Little respite for Central Americans fleeing to Mexico

Dunya News

The number of refugee applications has nearly doubled, from 1,296 in 2013 to 2,137 last year.

 

 

TENOSIQUE (AFP) - When her frightened nephew came to her home after murdering a gang member, the Honduran woman took her three-year-old son, fled to Mexico and applied for refugee status.

Oneylda, 35, is among a growing number of Central Americans who are applying to be accepted as refugees in Mexico after escaping gang violence back home.

The number of refugee applications has nearly doubled, from 1,296 in 2013 to 2,137 last year, according to figures from the Mexican Commission of Refugee Help (COMAR) obtained by AFP through a public information request.

Nearly 83 percent of the applicants are from the so-called Northern Triangle nations of Honduras, El Salvador and Guatemala.

Minors accounted for 28.4 percent of total applications, up from 22.6 percent the previous year, as children continue to flee the violent region.

But Mexico only approved 35.8 percent of the applications in 2013 and even fewer, 32.9 percent, last year.

Oneylda, who fled Honduras in January, was not among the fortunate ones.

She left Honduras with her three-year-old son in January, just days after her nephew committed the crime.

But after a four-month wait, Mexican authorities rejected her refugee application.

Five months pregnant now, she is among dozens of migrants staying at the "La 72" shelter in the town of Tenosique, in southern Tabasco state, who are seeking refugee status.

"I think that (the Mexican authorities) don t have a heart to look at the problems of others. They re not conscious of what we go through," she said, resting at the shelter because doctors say she has a high-risk pregnancy.

Fear and lack of information

The United Nations refugee agency says around 3,000 Central Americans are refugees in Mexico, most of them because they are victims of gangs but also gender violence.

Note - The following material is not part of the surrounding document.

Calculated properties

Within r2SCAN+rVV10, Ba1 Sb1 Zn1 (P3m1, no. 156) is found to have a formation enthalpy of -0.78 eV per atom. Ge1 K2 O6 Te1 (P-31c, no. 163) was studied in HSE06+D3, where its magnetization M equals 0.00 μ_B/atom. CaLaB2N2 (Amm2) was studied in r²SCAN, where its magnetization M equals 0.00 μ_B/atom. Within r2SCAN+rVV10, Br4 Hg1 Li2 (Pmn21, no. 31) is found to have a total (electronic + ionic) dielectric constant of 6.4.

Jose Sieber, a Mexico-based official for the UN High Commissioner for Refugees, said violence was the cause behind the surge of applications last year.

According the agency s figures, the applications surged in October, after the Mexican government launched its South Border Plan, a crackdown on illegal crossings that has nearly doubled detentions of migrants and made their path to the United States more difficult.

But many Central Americans are not seeking refugee status "because they lack information or they didn t get access" to the right government agencies, Sieber said.

Juan, a 21-year-old Honduran who spent years moving around his country after the M18 gang killed some of his family members, wanted to go to America but ended up applying for refugee status with the help of a shelter in Mexico s southern Chiapas state.

Beforehand, he said, he "didn t even know" that it was possible for him to do so.

"In the government and in civil organizations, migration is the dominant narrative, when in reality we need to reinforce the fact that many Central Americans are, in reality, refugees," the UN official said.

Another problem is that Central Americans are often afraid to apply for refuge at the National Migration Institute (INM), whose agents have been hunting for illegal migrants across the southern border.

COMAR, meanwhile, only has three offices in the vast country.

Migrant rights groups say Central Americans are sometimes quickly deported without being told by officials that they have the right to apply for refugee status.

"We are working with COMAR and INM on the need for their staff to be aware of the issue, to know the reality that (Central Americans) are returned to in their countries," Sieber said.

COMAR declined to comment to AFP.

In the documents obtained by AFP, the government entity stressed that it always follows the law.

Staying in Mexico

Mexico s emerging economy and the increased difficulty in reaching the United States has prompted many migrants -- especially Hondurans -- to simply stay in Mexico.

Nelson, for instance, is a guard at a supermarket parking lot in Tenosique. Mario, who fled the ultra-violent city of San Pedro Sula, is waiting for a friend to join him in eastern Mexico to work at a taco joint. Jose plans to work at a lumberyard in the Mayan Riviera.

"Mexico is now a second option," said Mariano Castillo, the Honduran ambassador to Mexico.

Castillo estimates that 14,000 Hondurans, or 20 percent of those who migrate, stay in Mexico each year.

"Mexico is no longer just a transit country," he said. "It is a destination for those who, maybe, can t get to the United States."